Province can’t bury bodies: Health Minister
The province doesn’t have the legal authority to bury the human specimens in the Bodies exhibit, Heath Minister Theresa Oswald said Friday, according to the Winnipeg Free Press.
However, Winnipeg human rights lawyer David Matas explained that the 1987 Anatomy Act requires the exhibit’s organizers to obtain Oswald’s written permission before it can remove the bodies from the province after it closes in the next two weeks.
Oswald said that act only applies to bodies of those who died in Manitoba, while the bodies displayed in the exhibit are leased from the Chinese government.
“As a result, it isn’t applicable to this exhibit and the bodies therein,” she said. “There isn’t a way to intervene.”
The exhibit’s organizers have said that they can’t corroborate the specimens’ origins, since they are dependent on information from the Chinese authorities.
Close to 1,000 signatures were collected by a student group from the University of Manitoba last fall to have the exhibit shut down.
Grow op busted
A marijuana growing operation of over 700 marijuana plants was shut down by Winnipeg police last Friday, reported the CBC.
No one was in the home at the time of the raid and no arrests have been made in
connection with the search, police said.
“RCMP found the entire home had been converted into a sophisticated marijuana grow operation,” said a news release issued by police last Friday. “In excess of 700 marijuana plants, in various stages of growth, was discovered.”

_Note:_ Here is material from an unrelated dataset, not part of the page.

any intermediate that is reached before that rise's top. B3LYP-D4, with estimated thermal terms, judges which minima off the path are so reached, and in a few cases in 1,000 a near tie there changes the barrier by 10 to 40 kJ/mol. Rates are Eyring's, with no tunnelling or recrossing. The continuum is that of pure water at 25 °C at every temperature, which is a rough stand-in for a hot or concentrated bath, and its own entropy is counted in the energy. Bringing molecules together costs a gas's entropy here, so a barrier from the separate reactants probably grows too fast with temperature, by roughly 15 kJ/mol in 100 K, and these rates give no reliable activation energy."}, "known_errors": "These calculations missed their check against measurements, in every method. On 31 measured rates of molecules in water, ωB97M-V's barriers are 14 kJ/mol (18%) off on average, which is over a hundredfold in rate. It orders 50 of 53 clearly different pairs of molecules' rates rightly, but its differences are about as far off as the measured ones are large. Against 19 etch rates of Si, Ge and their compounds, each taken as one site's barrier, it's 29 kJ/mol (31%) off, and orders only 16 of 21 clear pairs rightly, so it doesn't predict selectivities. Its 22 activation energies are 30 kJ/mol (51%) too low on average. No molecule tested an oxidation, fluoride's attack on Si, or any bond of Si or Ge but Si–O, and nothing tested HfO₂, ZrO₂, a low-k film or any III–V compound but AlN. For bonds of Ge, ωB97M-V rightly makes SiGe slower than Si in TMAH, but with a barrier 40 kJ/mol (46%) too high. That of Ge in H₂O₂ is 57 (83%) too high, which wrongly makes it slower than Si there, though it really etches far faster. In our oxidations by peroxides, ωB97M-V is on average 16 kJ/mol (about 16% of the barrier) above CCSD(T) at 38 highest saddles whose O–O is over 1.7 Å, by up to 31, but only 1 (about 2%) above at 94 shorter ones. So a barrier with a long O–O is probably too high, and its choice between two mechanisms with unlike O–O lengths is unreliable. In our own tests, three new searches in place of the one, with a slightly earlier way of choosing the path, moved 102 barriers by 4 kJ/mol (6%) on average, 13 of them by over 10, and by at most 26. Converging and vibrating the structures again in a triple-zeta basis on every atom moved 21 smaller cases' barriers by 1.2 kJ/mol (1.4%) on average, and by at most 4. The forces leave out the grid's response. Adding it, on a finer grid, moved 34 structures' free energies by 0.3 kJ/mol on average (0.4% of a typical barrier), and by at most 3.", "separate_reactants": {"about": "The zero of every level is the cluster alone at 1 mol/L, and the etchant together with its waters at 1 mol/L, each in the continuum.", "cluster": {"centre": "Ge2", "centre's_charge": 1.72, "centre's_neighbours": [{"atoms": "Ge2–H5", "group": "H, which leaves", "length_ang": 1.51, "bond_order": 0.9, "charge": -0.04}, {"atoms": "Ge2–F1", "group": "F", "length_ang": 1.747, "bond_order": 0.66, "charge": -0.56, "hydrogen_bonds_accepted": 0, "angle_from_the_leaving_atom": 115}, {"atoms": "Ge2–F3", "group": "F", "length_ang": 1.747, "bond_order": 0.66, "charge": -0.56, "hydrogen_bonds_accepted": 0, "angle_from_the_leaving_atom": 116}, {"atoms": "Ge2–F4", "group": "F", "length_ang": 1.747, "bond_order": 0.66, "charge": -0.56, "hydrogen_bonds_accepted": 0, "angle_from_the_leaving_atom": 115}], "highest_filled_eV": -13.341, "lowest_empty_eV": 0.896}, "etchant_with_its_waters": {"molecules": "H₂O₂ + 3 H₂O", "highest_filled_eV": -10.452}}, "mechanism": "oxidation in several steps", "lowest_path_found": [{"point": "the reactants' complex", "molecules": "GeHF₃ + H₂O₂ + 3 H₂O", "free_energy_at_25_C_kJ_per_mol": {"ωB97M-V": 36.6, "PBE0-D3(BJ)": 32.9, "r²SCAN-D4": 32.3, "LC-ωPBE-D3(BJ)": 38.5, "CCSD(T)": 38.9, "ωB97M-V in C-PCM": 41.8}, "energy_without_thermal_terms_by_ωB97M-V_kJ_per_mol": -12.5, "centre": "Ge2", "centre's_charge": 1.67, "centre's_neighbours": [{"atoms": "Ge2–H5", "group": "H, which leaves", "length_ang": 1.525, "bond_order": 0.87, "charge": -0.01}, {"atoms": "Ge2–F1", "group": "F", "length_ang": 1.752, "bond_order": 0.66, "charge": -0.56, "hydrogen_bonds_accepted": 0, "angle_from_the_leaving_atom": 117}, {"atoms": "Ge2–F3", "group": "F", "length_ang": 1.751, "bond_order": 0.66, "charge": -0.56, "hydrogen_bonds_accepted": 0, "angle_from_the_leaving_atom": 118}, {"atoms": "Ge2–F4", "group": "F", "length_ang": 1.762, "bond_order": 0.64, "charge": -0.56, "hydrogen_bonds_accepted": 1, "angle_from_the_leaving_atom": 115}]}, {"point": "saddle 1", "what": "Between the two ends of its descents, Ge2–O7 forms and Ge2–O8 forms.", "unstable_mode_per_cm": "95i", "that_mode_mostly_changes": ["Ge2–O8"], "free_energy_at_25_C_kJ_per_mol": {"ωB97M-V": 48.7, "PBE0-D3(BJ)": 52.5, "r²SCAN-D4": 45.4, "LC-ωPBE-D3(BJ)": 54.4, "CCSD(T)": 55.5, "ωB97M-V in C-PCM": 43.8}, "energy_without_thermal_terms_by_ωB97M-V_kJ_per_mol": 3.4, "centre": "Ge2", "centre's_charge": 1.67, "centre's_neighbours": [{"atoms": 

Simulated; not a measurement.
{"material": "amorphous Sb₄₂Se₃₅Te₂₃", "family": "infrared chalcogenide glasses", "design": {"base": "Sb", "second": "Se", "second_percent": 35, "third": "Te", "third_percent": 23, "fourth": null, "fourth_percent": 0}, "nominal_atomic_percent": {"Sb": 42.0, "Se": 35.0, "Te": 23.0}, "method": "One cell of this glass, which learned potentials quenched from the melt and DFT then relaxed. One cell's values scatter about the glass's. The melts were cooled under a load, which was chosen to bring six trial glasses near their measured densities. So fast a quench leaves more disorder than a real glass has, and the composition may really crystallise or unmix. VASP then calculated the cells in r²SCAN+rVV10 at one k-point, without spin. A cell counts as relaxed if no force is over 0.15 eV/Å. A learned potential proposes how the ions follow a strain or a field, and directions in which it slides are pinned. That can leave one cell's modulus a fifth too high. The moduli are Voigt's averages, an upper bound. Neighbours are counted within 0.4 Å of the sum of their covalent radii but not across four-membered rings, and their means are over the atoms. The mean bond length averages each kind of bond's median. The formation energy is from the elements' crystals and molecules, whose runs had their own cutoff and k-meshes, with no correction. The electrons' responses are plain r²SCAN's. The spectrum is of independent electrons on a finer mesh, with the empty bands raised by HSE06's shift. Tauc's line is fitted where α is 100,000 to 400,000 per cm. The index is at 1550 nm, from that spectrum alone. The index leaves out the defects' absorption, below the Tauc gap or under 0.25 eV in r²SCAN. A nearly gapless cell's index can be a fifth from the others'.", "check_against_measurements": {"summary": "Against measurements on chalcogenide films and glasses, this method's mean error, and its root-mean-square error in a change, were: density 3% low and 4% (32 cases, and 1 with no value); Young's modulus 14% low and 20% (32 cases); index 7% high and 11% (18 cases); dielectric constant κ 4% high and 24% (8 cases, and 2 with no value); Tauc gap 22% low and 29% (27 cases). Over amorphous materials of all sorts, they were 1% high and 2% for 50 bond lengths, and 1% high and 13% for 53 coordination numbers. Between like materials the Tauc gap did no better than predicting no change. There were too few cases to judge dielectric constant κ. No formation energy or thermal conductivity was compared.", "properties": {"density": {"bar": "met", "least_change_taken_as_resolved": "10%"}, "Young's modulus": {"bar": "missed, with an error in a change of 20%, against a bar of 13% and 44% for predicting no change", "least_change_taken_as_resolved": "22%"}, "refractive index": {"bar": "missed, with an error in a change of 11%, against a bar of 3.5% and 22% for predicting no change", "least_change_taken_as_resolved": "13%"}, "mean bond length": {"bar": "missed, with an error in a change of 2.7% among films, against a bar of 2% and 22% for predicting no change", "least_change_taken_as_resolved": "4%"}, "mean coordination number": {"bar": "missed, with an error in a change of 13% (15% among films), against a bar of 10% and 69% for predicting no change", "least_change_taken_as_resolved": "17%"}}, "failed": {"Tauc gap, between like materials": "an error in a change of 29%, against a bar of 9% and 24% for predicting no change"}}, "atoms_in_the_cell": {"Sb": 42, "Se": 35, "Te": 23}, "density_g_per_cm3": 5.557, "youngs_modulus_gpa": 23.798, "mean_coordination": 2.56, "mean_bond_length_angstrom": 2.754, "formation_energy_ev_per_atom": -0.116, "bulk_modulus_gpa": 18.411, "shear_modulus_gpa": 9.263, "failures": [], "structure_from_the_learned_potential": {"cubic_cell_side_angstrom": 14.638, "positions_angstrom": {"Sb": [[12.895, 10.52, 0.498], [9.839, 12.532, 13.32], [0.683, 10.504, 11.298], [4.112, 3.849, 7.139], [8.5, 8.071, 2.579], [12.738, 0.675, 9.307], [11.912, 3.809, 6.327], [2.738, 9.74, 3.595], [1.711, 2.121, 4.427], [5.74, 2.109, 0.416], [12.768, 11.343, 10.021], [6.581, 10.779, 10.061], [8.787, 10.375, 4.402], [4.934, 6.367, 1.074], [2.563, 7.819, 0.103], [0.306, 4.863, 8.526], [6.934, 14.628, 5.964], [8.269, 14.373, 1.984], [4.46, 13.242, 1.972], [8.139, 6.87, 13.446], [14.086, 6.359, 12.318], [8.912, 1.466, 11.272], [3.909, 10.531, 7.327], [9.797, 8.51, 9.548], [5.928, 10.118, 14.603], [9.55, 12.133, 7.653], [10.774, 1.057, 4.888], [0.407, 8.805, 7.356], [6.751, 7.087, 6.394], [1.514, 13.049, 5.302], [3.61, 12.19, 11.687], [12.411, 0.027, 1.166], [7.48, 3.54, 3.767], [4.909, 1.622, 11.2], [14.274, 13.07, 12.345], [12.424, 3.095, 13.73], [0.658, 4.422, 1.308], [12.309, 8.763, 4.848], [10.867, 4.922, 2.467], [1.698, 0.194, 9.413], [11.027, 4.721, 10.35], [6.722, 5.442, 10.229]], "Se": [[7.559, 8.516, 10.971], [5.303, 3.521, 12.863], [6.85, 11.884, 1.739], [3.896, 13.471, 9.276], [14.584, 2.105, 0.301], [3.681, 1.464, 5.997], [7.949, 0.888, 14.257], [12.704, 5.587, 14.511], [9.414, 5.144, 4.633], [12.687, 5.937, 7.745], [12.538, 9.441, 8.358], [1.911, 14.436, 3.096], [9.974, 1.902, 2.551], [11.514, 11.063, 4.123], [11.699, 10.74, 12.822], [1.414, 0.303, 11.993], [4.153, 9.852, 10.736], [8.737, 9.094, 0.146], [4.171, 0.074, 14.471], [6.105, 0.706, 3.147], [9.143, 13.594, 4.888], [7.853, 13.887, 8.433], [14.593, 9.083, 13.486], [6.292, 9.522, 5.707], [9.476, 3.8, 12.282], [1.343, 11.124, 8.061], [9.675, 11.303, 10.167], [3.985, 12.205, 5.276], [7.948, 2.387, 6.099], [0.489, 10.979, 4.077], [10.735, 12.497, 1.179], [2.97, 8.451, 5.999], [5.511, 7.242, 13.308], [13.631, 3.657, 11.477], [5.628, 8.602, 2.225]], "Te": [[3.134, 11.06, 0.343], [9.826, 8.355, 6.08], [1.73, 5.069, 6.073], [0.024, 12.855, 0.544], [1.961, 5.255, 13.488], [11.15, 7.324, 11.791], [13.35, 4.505, 3.994], [1.053, 7.67, 2.475], [8.947, 5.664, 8.519], [14.062, 2.046, 7.157], [11.438, 7.761, 2.298], [4.839, 6.763, 8.522], [12.207, 13.301, 7.404], [5.254, 5.367, 4.599], [6.412, 12.542, 12.254], [6.613, 2.719, 9.22], [10.347, 2.05, 8.821], [11.288, 0.093, 12.26], [7.99, 5.033, 0.97], [3.117, 3.434, 2.352], [13.078, 14.458, 3.861], [1.275, 7.369, 9.693], [2.693, 2.869, 9.843]]}}, "structure_relaxed_by_dft": {"cubic_cell_side_angstrom": 14.783, "positions_angstrom": {"Sb": [[12.64, 10.888, 1.027], [9.963, 12.543, 13.509], [0.738, 10.617, 11.561], [4.09, 3.859, 7.336], [8.483, 8.136, 2.577], [12.761, 0.831, 9.484], [11.992, 3.932, 6.442], [2.757, 9.92, 3.516], [1.759, 2.148, 4.554], [5.628, 2.175, 0.323], [13.504, 11.83, 9.921], [6.618, 10.875, 10.129], [9.017, 10.437, 4.356], [4.844, 6.512, 1.062], [2.499, 7.93, 14.773], [0.302, 4.85, 8.784], [7.079, 14.67, 5.897], [8.363, 14.73, 1.907], [4.554, 13.341, 1.812], [8.207, 6.877, 13.608], [14.193, 6.67, 12.405], [9.004, 1.512, 11.445], [4.096, 10.344, 7.174], [9.943, 8.756, 9.793], [5.953, 10.202, 14.686], [9.614, 12.264, 7.853], [10.864, 1.014, 5.023], [0.429, 8.801, 7.51], [7.024, 7.12, 6.41], [1.677, 13.089, 5.55], [3.602, 12.198, 11.796], [12.671, 0.218, 1.268], [7.547, 3.605, 3.862], [4.941, 1.597, 11.127], [14.34, 13.075, 12.725], [12.376, 3.073, 13.804], [0.468, 4.468, 1.319], [12.566, 8.657, 4.645], [10.951, 4.913, 2.428], [1.458, 14.624, 9.629], [11.202, 4.748, 10.482], [6.85, 5.556, 10.309]], "Se": [[7.695, 8.686, 11.145], [5.202, 3.485, 12.848], [6.911, 12.075, 1.542], [3.744, 13.487, 9.347], [14.646, 2.114, 0.245], [3.875, 1.611, 5.962], [7.916, 1.092, 14.363], [12.687, 5.509, 14.639], [9.449, 5.272, 4.627], [12.849, 5.989, 7.942], [12.969, 9.871, 8.309], [2.054, 14.575, 3.387], [10.112, 1.942, 2.632], [11.863, 11.045, 3.968], [11.929, 10.886, 13.219], [1.468, 0.069, 12.221], [4.29, 9.862, 10.889], [8.744, 9.162, 0.158], [4.2, 0.075, 14.488], [6.163, 0.721, 3.045], [9.293, 13.665, 4.802], [7.869, 14.073, 8.431], [14.537, 8.978, 13.542], [6.68, 9.58, 5.661], [9.587, 3.867, 12.427], [1.684, 10.961, 8.12], [9.75, 11.523, 10.344], [4.133, 12.234, 5.325], [8.065, 2.292, 6.104], [0.54, 11.118, 4.297], [10.741, 12.705, 1.306], [3.176, 8.426, 5.635], [5.571, 7.239, 13.466], [13.542, 3.36, 11.511], [5.628, 8.752, 2.222]], "Te": [[3.166, 11.217, 0.169], [10.188, 8.555, 6.131], [1.7, 5.156, 6.345], [0.004, 13.028, 0.773], [1.86, 5.311, 13.721], [11.224, 7.406, 11.951], [13.406, 4.648, 4.119], [1.057, 7.863, 2.433], [9.081, 5.828, 8.64], [14.076, 2.142, 7.277], [11.427, 7.792, 2.169], [5.071, 6.94, 8.528], [12.119, 13.655, 7.462], [5.375, 5.326, 4.792], [6.452, 12.672, 12.289], [6.654, 2.855, 9.242], [10.337, 2.152, 8.959], [11.305, 0.014, 12.384], [8.107, 5.073, 0.958], [2.965, 3.44, 2.35], [13.237, 14.649, 3.956], [1.226, 7.414, 9.959], [2.608, 2.649, 9.849]]}}, "run_times": ["melt and quench on a learned NEP in LAMMPS, and an anneal on PET-MAD-S 1.6, 6 runs (100 atoms): 637 to 889 s each on 4 vCPUs (Intel Xeon).", "r²SCAN+rVV10 relaxation in VASP, 6 runs (100 atoms): 502 to 2,021 s each on 16 vCPUs (AMD EPYC, Intel Xeon).", "r²SCAN response to a field in VASP, with no result, 2 runs: 144 to 7,591 s each on 16 vCPUs (AMD EPYC, Intel Xeon).", "r²SCAN+rVV10 elastic constants in VASP, 6 runs (100 atoms): 775 to 3,071 s each on 16 vCPUs (AMD EPYC, Intel Xeon).", "HSE06 levels in VASP, 4 runs (100 atoms): 216 to 308 s each on 16 vCPUs (AMD EPYC, Intel Xeon).", "r²SCAN optical spectrum in VASP, 4 runs (100 atoms): 512 to 802 s each on 16 vCPUs (AMD EPYC, Intel Xeon).", "r²SCAN response to a field in VASP, 2 runs (100 atoms): 2,462 to 5,602 s each on 16 vCPUs (Intel Xeon).", "r²SCAN+rVV10 force constants in VASP, 2 runs (100 atoms): 601 to 755 s each on 16 vCPUs (AMD EPYC, Intel Xeon)."]}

The street value of the drugs possessed was estimated at almost $700,000 by the RCMP.
Manitoba has lowest unemployment rate
Manitoba’s jobless rate closed at 5.2 per cent for December, making it the lowest in the country, reported the Winnipeg Free Press.
Although up slightly from last month’s rate of 5.1 per cent, it is below the national unemployment rate of 7.6 per cent for December, while Winnipeg’s unemployment rate of 5.4 per cent was unchanged.
The province with the highest unemployment rate was Newfoundland at 13.7 per cent.
According to Statistics Canada, private sector employment rose by 53,000 jobs last month, full time employment rose by 38,000, and youth employment rose by 26,000.
However, construction industry jobs fell by 27,000, wholesale and retail jobs fell by 22,000, and health care and social assistance jobs fell by 24,000.